A similar tale emerged from Bhandara-Gondia too. Chief Minister Devendra Fadnavis’s handpick Parinay Fuke, a corporator in the Nagpur municipality and vice-president of BJP’s Nagpur unit, won from an alien constituency, exploiting the rift between the Congress and the NCP. Senior NCP leader Praful Patel’s close associate and incumbent legislator Rajendra Jain had been renominated by the party, but the Congress fielded MLA Gopaldas Agarwal’s son Praful, making the win possible for Fuke and the BJP.

In Satara-Sangli, Mohanrao Kadam, an education baron and brother of former Congress minister Patangrao Kadam, upset NCP’s Shekhar Gore to wrest the seat. The Satara-Sangli seat was seen as a fortress for the NCP. Party insiders confirmed that the NCP had been divided on Gore’s candidature. Ajit Pawar had pushed for Gore’s candidature amid objections raised by local heavyweights Jayant Patil and Udayanraje Bhonsale. Talks between the Congress and the NCP for a pre-poll arrangement had broken off over the Yavatmal and Satara-Sangli seats.

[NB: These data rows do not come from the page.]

Computed values

Within GGA-PBEsol, Pb₂Si₄CGe₅ [P3m1] is found to have a formation enthalpy of 0.41 eV/atom. LaLuO₃ [P3m1] (uniaxial strain ε = +0.8% along [0001]) was studied in SevenNet-l3i5+D3(BJ) (machine-learned potential), where its volume equals 14.4 Å3/atom. CrO3 [Ama2] (+0.8% biaxial strain in the (010) plane) was studied in DFT-LDA (remark: doubtful), where its conduction-band effective mass equals 6.48 m₀. A sheet of In2ClBr was studied in GLLB-SC, where its m_h* (harmonic average over directions) equals 0.699 m₀. TaW2Mo2C5 [P3m1] (at 1.5 GPa) was studied in GGA-PBE, where its calculated band gap equals 0.00 eV. Within GGA-PBEsol, PtNi₃GeSi₃ [Pm] (uniaxial strain ε = +3% along [100]) is found to have an average DOS within approximately ±0.2 eV of the Fermi level of 0.292 states/eV per atom and an axial stress under uniaxial loading (tensile positive) of 5.187 GPa. Ca₆MgTl [R-3m] (+3% (0001) biaxial strain) was studied in r²SCAN, where its relative change in the (0001) interplanar spacing equals -0.542 %. Within GGA-PBEsol, Ba₂BiTaO₆ [P4/mmm] is found to have an average DOS within approximately ±0.2 eV of the Fermi level of 0.085 states/eV per atom. ZrVN2 [P-6m2] was studied in GGA-PBE (remark: without LO-TO splitting), where its highest optical phonon frequency at Γ equals 628 1/cm. Within GW (G0W0 from PBE), InOBr [Pmmn] (uniaxial strain ε = +1.5% along [010]) is found to have a calculated direct band gap of 3.644 eV. Within DFT-LDA, BiPFe2O6 [R3m] (spins alternating (10-11) planes) (remark: doubtful: it includes the strain energy of another functional's geometry) is found to have a total energy with respect to the ferromagnetically initialised solution of -17.06 meV per Fe atom. Within DFT-LDA, a 2D slab of VSSe is found to have a net magnetic moment μ of 0.14 μ_B/atom. BaTaO₃ [Pm-3m] was studied in rev-vdW-DF2, where its average DOS within approximately ±0.2 eV of the Fermi level equals 0.234 states/eV per atom. Within revPBE, O3-NaCoO₂ [R-3m] (P = 5 GPa) is found to have a m_h* (harmonic average over directions) of 3.755 m₀. V₃Co₄NiSi₄ [Pm] (-1.6% (001) biaxial strain) was studied in GGA-PBE, where its unit-cell parameter a equals 5.769 Å, its unit-cell edge length b equals 3.510 Å, its c lattice constant equals 6.942 Å, its mass per unit volume equals 6.610 g/cm^3, its average nearest-neighbor distance equals 2.311 Å and its smallest first-neighbour distance of vanadium equals 2.484 Å. SnPt₂Te₆ [P-3m1] was studied in rev-vdW-DF2, where its volume equals 26.9 Å3/atom.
Computed values

crystal, system, functional, strain-induced change in total energy [meV atom⁻¹], avg. in-plane σ2D (tension > 0) [N/m]
ordered W0.5Mo0.5TeS, "freestanding sheet, biaxially strained in plane by +2.4%", PET-OMat-S (machine-learned potential), 13.99, 2.564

Simulation summary

HSE06 on r2SCAN geometries predicts that an O atom (bonded to 1 In, 1 Ga and 2 Zn; 2.88 Å from the defect) at an O vacancy holding two H (charge +2; as one H on metal and a hydroxyl; the missing O was bonded to 2 In, 1 Ga and 1 Zn; nearest metals Ga at 1.9 Å, Zn at 2.1 Å, In at 2.3 Å, In at 2.5 Å and Zn at 3.3 Å) in a-InGaZnO4 model prepared by cooling at 3 K/ps (remark: such values missed their lab check; a learned potential made the glass) has a ¹⁷O quadrupolar coupling constant C_Q of 1.97 MHz. HSE06 on r2SCAN geometries predicts that an O atom (bonded to 2 In, 1 Ga and 1 Zn at 1.99 to 2.25 Å) in amorphous In-Ga-Zn oxide (In:Ga:Zn = 1:1:2) (defect-free, quenched sample 3) (remark: such values missed their lab check; a learned potential made the glass; the sign means little, as η is near 1) has a ¹⁷O quadrupolar coupling constant C_Q of 2.72 MHz. r²SCAN predicts that an O atom (bonded to 1 In, 1 Ga and 1 Zn; to 1 In, 1 Ga and 2 Zn without the defect; 1.51 Å from the defect) at interstitial H (charge +1; as a hydroxyl; nearest metals Zn at 2.3 Å, In at 2.4 Å, Ga at 2.5 Å, Zn at 2.7 Å and In at 3.0 Å) in amorphous phase of In-Ga-Zn-O with 4:2:3 cation stoichiometry (remark: such values missed their lab check; a learned potential made the glass; includes a lasting rearrangement of the glass; the sign means little, as η is near 1) has a ¹⁷O quadrupolar coupling constant C_Q of 2.92 MHz and a η (EFG) of 0.95.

Calculated properties

* indium nitride (P6$_3$mc), 1/6⟨20-23⟩ partial dislocation, Burgers vector b = 1/6⟨2-203⟩, dislocation line ∥ ⟨11-20⟩, stacking fault plane (0001), most stable core found, periodic dipole array, core–core distance 15 Å: r2SCAN (remark: not checked against measurements; the cell has little or no gap, so it may not be converged) θ$_{min}$ at the N core 93 °, θ$_{max}$ at the N core 133 °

First-principles data

tetragonal CoFeN₂ (#122) was studied in r2SCAN meta-GGA, where its shear modulus equals 50 GPa and its Young's modulus equals 135 GPa. cubic Laves phase SmRu₂ was studied in DFT (PBE), where its shear modulus equals 20.4 GPa and its Young's modulus equals 59 GPa.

Simulation summary

r2SCAN run on Ba2YTaO6 (space group Fm-3m) finished: volumetric mass density = 7.03 g cm⁻³, energy relative to competing phases = -84 meV per atom, E_coh per atom = 6.80 eV per atom
r2SCAN run on Nb₂Cr₂C₃ (space group C2/m) finished: maximum magnetic moment on an individual atom = 1.04 Bohr magnetons, Js = 0.00 T, modulus of the electron spin polarization P(EF) = 0.00 %, energy gain of the FM state over the most stable alternative spin configuration = -41 meV per magnetic atom
r2SCAN+DMFT at 600 K with a fixed double counting, paramagnetic, with an assumed rate for phonons run on D03 Fe₃Ge finished: DMFT resistivity at 600 K = 176 micro-ohm cm, thermoelectric power calculated within DMFT at 600 K = -15.9 uV/K
r2SCANh run on Cu₂MgSiSe₂S₂ (space group C2) finished: average volume per atom = 20.2 Å³ per atom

HISS run on Ag2ZnSiS4 (I-4), +0.8% uniaxial strain along [110] finished: volume = 20.9 Å³ per atom
HSE06 run on intermetallic TiRhCo₂ (P4/mmm) finished: density of states within about 0.4 eV of the Fermi level = 0.539 states/eV per atom
DD-PBE0 run on scandium bismuth sulfide ScBi₃S₆ (R-3) finished: calculated band gap = 2.38 eV
rVV10 run on intermetallic Mg₃Zr₂ (R-3m), ε_biax = +1% in the (0001) plane finished: calculated band gap = 0.00 eV
LDA run on Sc2N (P63mc) finished: density of states within about 0.2 eV of the Fermi level = 0.848 states/eV per atom
TM run on titanium sulfide Ti₂S₃ (R-3m) finished: calculated band gap = 0.00 eV
PBEsol run on tungsten molybdenum silicide W₂MoSi₆ (Fmmm) finished: calculated band gap = 0.00 eV
r2SCAN run on TaNaCs₂TeSe₃ (Cm) finished: hole mass (harmonic mean over directions) = 1.110 m_e, highest zone-centre vibration of the computed cell = 277.5 cm⁻¹, energy of mixing from Cs2NaTaSe4 and Cs2NaTaTe4 in the I-42m structure = -1.068 meV/atom
TM run on Hg₄S₂SeTe (C2/m) (remark: doubtful: it includes the strain energy of another functional's geometry) finished: energy of formation = -0.05 eV per atom
B3PW91 run on GaAlAsSb (Cc) (remark: doubtful: it includes the strain energy of another functional's geometry) finished: energy of mixing from Al2AsSb and Ga2AsSb in the I-42d structure = 2.900 meV/atom
MACE-MPA-0 (machine-learned potential) run on HfRuCuSi2 (I-4m2), +0.75% biaxial strain in the (001) plane (remark: without LO-TO splitting) finished: top optical phonon = 467 cm⁻¹
N12 run on SiO₂ (Pna2₁) finished: volume = 15.9 Å³ per atom [measured: SiO2 (P3221): volume 12.56 Å³/atom (diffraction)]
Simulation summary

We ran PBEsol on Hf4Fe3Ir (P4/mmm) and found that its formation energy is -0.47 eV per atom.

DFT results

Crystal; System; Theory; Remark; log10 of the reaction rate per free site (s⁻¹) from the gas phase at 1 Torr and 400 °C; log10 of the reaction rate per free site (s⁻¹) from the gas phase at 1 Torr and 600 °C; log10 of the reaction rate per free site (s⁻¹) from the gas phase at 1 Torr and 800 °C; log10 of the reaction rate per free site (s⁻¹) from the gas phase at 1 Torr and 1000 °C; log10 of the rate constant (s⁻¹) for reaction from the adsorbed state at 400 °C; log10 of the rate constant (s⁻¹) for reaction from the adsorbed state at 600 °C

Though the Congress retained the Nanded-Waghala seat, independent candidate Shyamsunder Shinde, a retired bureaucrat, managed to poll votes from Shiv Sena, BJP, and NCP councillors to give party candidate Amar Rajurkar a scare. The seat is a bastion of state Congress chief and former chief minister Ashok Chavan. While Rajukar polled 251 votes, Shinde was not far behind with 208 votes. Rajurkar had been elected unopposed the last time.

The BJP retained the Jalgaon seat with its candidate Chandulal Patel winning convincingly. In the run-up to elections, an internal struggle had ensued within the BJP after the incumbent legislator Gurmukh Jagwani, a close-associate of former minister Eknath Khadse, was denied a renomination at the last moment. Khadse’s party rival and sitting BJP minister Girish Mahajan had propped up Patel, a builder. Khadse had aired his disappointment over the party’s decision, pointing out that Patel did not even have the party’s primary membership. The state BJP, however, heaved a sigh of relief when the results showed that the internal struggle hadn’t impacted the poll’s outcome. The only solace for the NCP was that the party managed to retain the Pune seat. Party’s sitting legislator Anil Bhonsale won the race convincingly.

No sooner had the poll results been announced, the blame game between the Congress and the NCP started. While the NCP blamed the money power and the Congress for their poor performance, the later hit back. “Had the NCP not played truant and struck a pre-poll understanding with us, the outcome would have been different. Both parties would have won three seats each.”

The BJP and the Shiv Sena were not complaining. While the NCP is still the largest party in the Legislative Council with 23 seats in the 78-member House, the Congress now has 20 members, followed by the BJP (18) and the Shiv Sena (9).